II. In which style would you prefer to work? Why? Identify weak and strong points of each style.
Imagine you are chosen a manager in a big company. What would be your plan of action? How would you promote the company you work for? Explain why you would do this or that thing and neglect another (in writing).
I. Read the text to grasp the general idea.
Is Your Management Style Assisting or Hurting Your Business?
Many times business owners can have significant differences in management styles that can deter the growth of both the employees and the business. Employees can have differing needs that require differing methods of management as well. Problems arise when the management style of a business owner does not match the needs of the employees.
There are two basic management styles that are also broken down into more minor categories, the Autocratic Management Style and the Permissive Management Style. An Autocratic Management Style is one in which the business owner makes all decisions unilaterally. In other words, the business owner is the “boss” who doesn’t value input from employees. The business owner's word is law. The Permissive Management Style allows employees to take part in business decisions. A rather considerable degree of autonomy on the part of employees is encouraged in this management style.
If a business owner possesses an Autocratic Management Style, and the employees and/or type of business would benefitmore from a Permissive Management Style, problems will arise, and vice versa.
Management styles may also be “situational”, in other words, should be changed depending upon the needs and growth of the business, as well as the differing situations that may occur.
How then can a business owner know if their overall “approach” or management style is hurting or assisting their business? Easily: Results.
The results of the business, in all facets of the business, will dictate which management style is needed, or if a business owner needs to amend their management style.

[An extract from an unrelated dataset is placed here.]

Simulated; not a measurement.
{"material": "amorphous Hf₀.₇Y₀.₃O₁.₈₅ on 4H-SiC", "family": "amorphous insulators on GaN and silicon carbide", "design": {"channel": "4H-SiC", "host": "Hf", "guest": "Y", "share": 0.3, "nitrogen": 0}, "what": "one periodic stack of amorphous Hf₀.₇Y₀.₃O₁.₈₅ and 4H-SiC(0001), with two interfaces", "formula": "Hf23Y10C120H24O73Si120", "method": "Quenched from the melt with the learned potential PET-MAD, and partly relaxed in r²SCAN with the channel's inner planes held. The barriers use this stack's line-up, HSE06 edges for the channel, and dielectric-dependent PBE0 edges for the vibrating glass. The channel is two mirrored halves, whose backs are capped with hydrogen and face each other across a gap.", "check_against_measurements": {"summary": "Barriers for holes were compared with 18 photoemission values from three groups, mostly of simple oxides on GaN. A change of insulator within one group's values was 0.63 eV off, against 1.03 eV for predicting no change, but among the metal oxides alone it was hardly better than predicting no change. Barriers for electrons failed the same check (1.6 eV off, no better than no change), and oxynitrides, the interface's own dipole and the other properties are unchecked.", "properties": {"barrier for holes": {"bar": "missed, with an error in a change of 0.63 eV, where 0.5 was allowed and predicting no change gives 1.03", "least_change_taken_as_resolved": "0.65 eV"}}, "failed": {"barrier for electrons": "an error in a change of 1.63 eV, against a bar of 0.50 and 1.60 for predicting no change"}}, "known_limit": "Against 12 measured cases on GaN and SiC, ten of this method's conduction edges were within about 0.8 eV, as often high as low. MgO's was about 3 eV too low, and that of an oxide of Al and Ti 1.5 eV too high. So a change in the barrier for electrons between insulators was no better than predicting none.", "caveats": ["By our own rule, a cell is partly crystallised if its cations' strongest Bragg peak is over half a perfect crystal's. Glassy ones have 0.15 to 0.4 of it, and some lie between.", "The hybrid's gaps of these glasses can miss those of real films by about 2 eV either way. Silica's is 9.9 eV against a measured 8.9 (Afanas'ev and Stesmans, 2000), and MgO's barriers on GaN are 2.3 eV for holes and 0.1 for electrons, against a measured 1.2 and 2.8 (Supardan and colleagues, 2019)."], "against_photoemission": "This very pair wasn't compared. In the check's HfO₂ on 4H-SiC, the insulator's conduction edge over the channel's valence edge is 0.23 eV above one group's measured value, and the barrier for holes is 0.57 eV above one group's measured value. This design may miss by another amount.", "quench_ps": 13.8, "partly_crystallised": false, "strongest_bragg_peak_of_the_cations": 0.405, "barriers_ev": {"electrons": 0.206, "holes": 2.844}, "r2scan_gap_at_one_k_point_ev": 2.434, "largest_force_left_ev_angstrom": 0.046, "structure_from_learned_potential": {"lattice_angstrom": [[9.228, 5.328, 0.0], [-9.228, 5.328, 0.0], [0.0, 0.0, 44.245]], "sites_fractional": [["Si", 0.0021, 0.5036, 0.6201], ["Si", 0.163, 0.835, 0.6188], ["Si", 0.9976, 0.0015, 0.6218], ["Si", 0.1646, 0.3355, 0.6208], ["Si", 0.3315, 0.6702, 0.621], ["Si", 0.3279, 0.1663, 0.6201], ["Si", 0.4946, 0.4982, 0.6196], ["Si", 0.6668, 0.8318, 0.6181], ["Si", 0.4963, 0.0028, 0.6191], ["Si", 0.6573, 0.3297, 0.6206], ["Si", 0.8306, 0.6644, 0.6198], ["Si", 0.829, 0.1651, 0.6209], ["C", 0.1658, 0.6684, 0.605], ["C", 0.3304, 0.0012, 0.605], ["C", 0.1634, 0.1674, 0.6059], ["C", 0.331, 0.5028, 0.6061], ["C", 0.4993, 0.8352, 0.6061], ["C", 0.4951, 0.3326, 0.6054], ["C", 0.6641, 0.6641, 0.605], ["C", 0.8317, 0.0009, 0.6056], ["C", 0.6645, 0.1676, 0.6057], ["C", 0.8302, 0.4971, 0.6066], ["C", 0.9953, 0.8336, 0.6059], ["C", 0.9962, 0.3333, 0.6064], ["Si", 0.1666, 0.6666, 0.5626], ["Si", 0.3328, 0.0004, 0.5625], ["Si", 0.166, 0.1667, 0.5632], ["Si", 0.3327, 0.5005, 0.5631], ["Si", 0.4996, 0.8335, 0.5628], ["Si", 0.499, 0.3331, 0.5627], ["Si", 0.6663, 0.666, 0.5624], ["Si", 0.8336, 0.0006, 0.5629], ["Si", 0.6667, 0.1671, 0.5628], ["Si", 0.8328, 0.4992, 0.5631], ["Si", 0.9989, 0.8336, 0.563], ["Si", 0.9991, 0.3331, 0.5632], ["C", 0.1667, 0.5, 0.5484], ["C", 0.3333, 0.8333, 0.5484], ["C", 0.1667, 1.0, 0.5484], ["C", 0.3333, 0.3333, 0.5484], ["C", 0.5, 0.6667, 0.5484], ["C", 0.5, 0.1667, 0.5484], ["C", 0.6667, 0.5, 0.5484], ["C", 0.8333, 0.8333, 0.5484], ["C", 0.6667, 1.0, 0.5484], ["C", 0.8333, 0.3333, 0.5484], ["C", 0.0, 0.6667, 0.5484], ["C", 0.0, 0.1667, 0.5484], ["Si", 0.1667, 0.5, 0.5056], ["Si", 0.3333, 0.8333, 0.5056], ["Si", 0.1667, 1.0, 0.5056], ["Si", 0.3333, 0.3333, 0.5056], ["Si", 0.5, 0.6667, 0.5056], ["Si", 0.5, 0.1667, 0.5056], ["Si", 0.6667, 0.5, 0.5056], ["Si", 0.8333, 0.8333, 0.5056], ["Si", 0.6667, 1.0, 0.5056], ["Si", 0.8333, 0.3333, 0.5056], ["Si", 0.0, 0.6667, 0.5056], ["Si", 0.0, 0.1667, 0.5056], ["C", 0.1667, 0.6667, 0.4913], ["C", 0.3333, 0.0, 0.4913], ["C", 0.1667, 0.1667, 0.4913], ["C", 0.3333, 0.5, 0.4913], ["C", 0.5, 0.8333, 0.4913], ["C", 0.5, 0.3333, 0.4913], ["C", 0.6667, 0.6667, 0.4913], ["C", 0.8333, 0.0, 0.4913], ["C", 0.6667, 0.1667, 0.4913], ["C", 0.8333, 0.5, 0.4913], ["C", 0.0, 0.8333, 0.4913], ["C", 0.0, 0.3333, 0.4913], ["Si", 0.1667, 0.6667, 0.4486], ["Si", 0.3333, 0.0, 0.4486], ["Si", 0.1667, 0.1667, 0.4486], ["Si", 0.3333, 0.5, 0.4486], ["Si", 0.5, 0.8333, 0.4486], ["Si", 0.5, 0.3333, 0.4486], ["Si", 0.6667, 0.6667, 0.4486], ["Si", 0.8333, 0.0, 0.4486], ["Si", 0.6667, 0.1667, 0.4486], ["Si", 0.8333, 0.5, 0.4486], ["Si", 0.0, 0.8333, 0.4486], ["Si", 0.0, 0.3333, 0.4486], ["C", 1.0, 0.5, 0.4345], ["C", 0.1667, 0.8333, 0.4345], ["C", 0.0, 0.0, 0.4345], ["C", 0.1667, 0.3333, 0.4345], ["C", 0.3333, 0.6667, 0.4345], ["C", 0.3333, 0.1667, 0.4345], ["C", 0.5, 0.5, 0.4345], ["C", 0.6667, 0.8333, 0.4345], ["C", 0.5, 1.0, 0.4345], ["C", 0.6667, 0.3333, 0.4345], ["C", 0.8333, 0.6667, 0.4345], ["C", 0.8333, 0.1667, 0.4345], ["Si", 1.0, 0.5, 0.3917], ["Si", 0.1667, 0.8333, 0.3917], ["Si", 0.0, 0.0, 0.3917], ["Si", 0.1667, 0.3333, 0.3917], ["Si", 0.3333, 0.6667, 0.3917], ["Si", 0.3333, 0.1667, 0.3917], ["Si", 0.5, 0.5, 0.3917], ["Si", 0.6667, 0.8333, 0.3917], ["Si", 0.5, 1.0, 0.3917], ["Si", 0.6667, 0.3333, 0.3917], ["Si", 0.8333, 0.6667, 0.3917], ["Si", 0.8333, 0.1667, 0.3917], ["C", 0.1667, 0.6667, 0.3775], ["C", 0.3333, 0.0, 0.3775], ["C", 0.1667, 0.1667, 0.3775], ["C", 0.3333, 0.5, 0.3775], ["C", 0.5, 0.8333, 0.3775], ["C", 0.5, 0.3333, 0.3775], ["C", 0.6667, 0.6667, 0.3775], ["C", 0.8333, 0.0, 0.3775], ["C", 0.6667, 0.1667, 0.3775], ["C", 0.8333, 0.5, 0.3775], ["C", 0.0, 0.8333, 0.3775], ["C", 0.0, 0.3333, 0.3775], ["H", 0.1667, 0.6667, 0.3533], ["H", 0.3333, 0.0, 0.3533], ["H", 0.1667, 0.1667, 0.3533], ["H", 0.3333, 0.5, 0.3533], ["H", 0.5, 0.8333, 0.3533], ["H", 0.5, 0.3333, 0.3533], ["H", 0.6667, 0.6667, 0.3533], ["H", 0.8333, 0.0, 0.3533], ["H", 0.6667, 0.1667, 0.3533], ["H", 0.8333, 0.5, 0.3533], ["H", 0.0, 0.8333, 0.3533], ["H", 0.0, 0.3333, 0.3533], ["Si", 0.0043, 0.5045, 0.9999], ["Si", 0.1724, 0.842, 0.0008], ["Si", 1.0, 0.0011, 0.9988], ["Si", 0.1692, 0.3365, 0.9993], ["Si", 0.3356, 0.6671, 0.0004], ["Si", 0.3388, 0.1742, 0.0], ["Si", 0.5029, 0.5034, 0.9984], ["Si", 0.6664, 0.8383, 0.9998], ["Si", 0.5024, 0.008, 0.0012], ["Si", 0.6688, 0.3377, 0.0007], ["Si", 0.8433, 0.67, 0.9996], ["Si", 0.8348, 0.1728, 0.9999], ["C", 0.17, 0.6711, 0.0137], ["C", 0.3358, 0.007, 0.015], ["C", 0.1679, 0.169, 0.0133], ["C", 0.3371, 0.5018, 0.014], ["C", 0.5, 0.8362, 0.0143], ["C", 0.5039, 0.3397, 0.0141], ["C", 0.6713, 0.6702, 0.0123], ["C", 0.8342, 0.0039, 0.0133], ["C", 0.6696, 0.1725, 0.0151], ["C", 0.8371, 0.5022, 0.0143], ["C", 0.0034, 0.8372, 0.0146], ["C", 0.0039, 0.3378, 0.0139], ["Si", 0.1672, 0.6673, 0.0568], ["Si", 0.3334, 0.0013, 0.0572], ["Si", 0.1666, 0.1668, 0.0563], ["Si", 0.3342, 0.5001, 0.0567], ["Si", 0.4999, 0.8336, 0.0569], ["Si", 0.5005, 0.3346, 0.0569], ["Si", 0.6673, 0.6671, 0.0561], ["Si", 0.8335, 0.0006, 0.0564], ["Si", 0.6673, 0.1678, 0.0572], ["Si", 0.834, 0.5003, 0.057], ["Si", 0.0004, 0.8341, 0.0569], ["Si", 0.0007, 0.3341, 0.0567], ["C", 0.1667, 0.5, 0.071], ["C", 0.3333, 0.8333, 0.071], ["C", 0.1667, 1.0, 0.071], ["C", 0.3333, 0.3333, 0.071], ["C", 0.5, 0.6667, 0.071], ["C", 0.5, 0.1667, 0.071], ["C", 0.6667, 0.5, 0.071], ["C", 0.8333, 0.8333, 0.071], ["C", 0.6667, 1.0, 0.071], ["C", 0.8333, 0.3333, 0.071], ["C", 0.0, 0.6667, 0.071], ["C", 0.0, 0.1667, 0.071], ["Si", 0.1667, 0.5, 0.1138], ["Si", 0.3333, 0.8333, 0.1138], ["Si", 0.1667, 1.0, 0.1138], ["Si", 0.3333, 0.3333, 0.1138], ["Si", 0.5, 0.6667, 0.1138], ["Si", 0.5, 0.1667, 0.1138], ["Si", 0.6667, 0.5, 0.1138], ["Si", 0.8333, 0.8333, 0.1138], ["Si", 0.6667, 1.0, 0.1138], ["Si", 0.8333, 0.3333, 0.1138], ["Si", 0.0, 0.6667, 0.1138], ["Si", 0.0, 0.1667, 0.1138], ["C", 0.1667, 0.6667, 0.1281], ["C", 0.3333, 0.0, 0.1281], ["C", 0.1667, 0.1667, 0.1281], ["C", 0.3333, 0.5, 0.1281], ["C", 0.5, 0.8333, 0.1281], ["C", 0.5, 0.3333, 0.1281], ["C", 0.6667, 0.6667, 0.1281], ["C", 0.8333, 0.0, 0.1281], ["C", 0.6667, 0.1667, 0.1281], ["C", 0.8333, 0.5, 0.1281], ["C", 0.0, 0.8333, 0.1281], ["C", 0.0, 0.3333, 0.1281], ["Si", 0.1667,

If a business is doing well financially, if clients are routinely satisfied, if employees are happy, are all indications that the management style of the business owner is appropriate. Discontentment and loss of business would be indicators that the approach is incorrect.
An example of this will explain this principle further:
Karen R. successfully managed her own business for several years. She employed a rather Permissive Management Style, allowing the employees plenty of input, with a rather “family style” atmosphere developing. The employees were very much engaged in the business and considered the business “their own” as well, leading to much devotion on their parts. However, as the business grew, so did the demands of the clients. It became imperative for Karen R. to change her management style to the Authoritative Management Style, as she needed to quickly enforce parameters, and complete projects. There simply was no time for discussion among the employees, and no time for multiple approaches to each project. This led to much discontent on the part of the employees, and they needed to be reminded that their opinions were no longer welcomed repeatedly, which left Karen R. frazzled and stressed too. The solution: Karen R. engaged a series of psychological tests for both herself and her employees, as initiallyshe had no clue what was wrong or how to relieve the problems. This test revealed that she was being somewhat “overly authoritative” in her approach, and also that her employees were “too expectant” in their demands that she includes them in decisions. A compromise was reached, and Karen R., now allows some “input” from the employees, but retains the right to make a decision unilaterally. This combination of Authoritative/Permissive Management Styles has led to the relief of the stress within her organization, and has also led to increased happiness and productivity on the part of the employees.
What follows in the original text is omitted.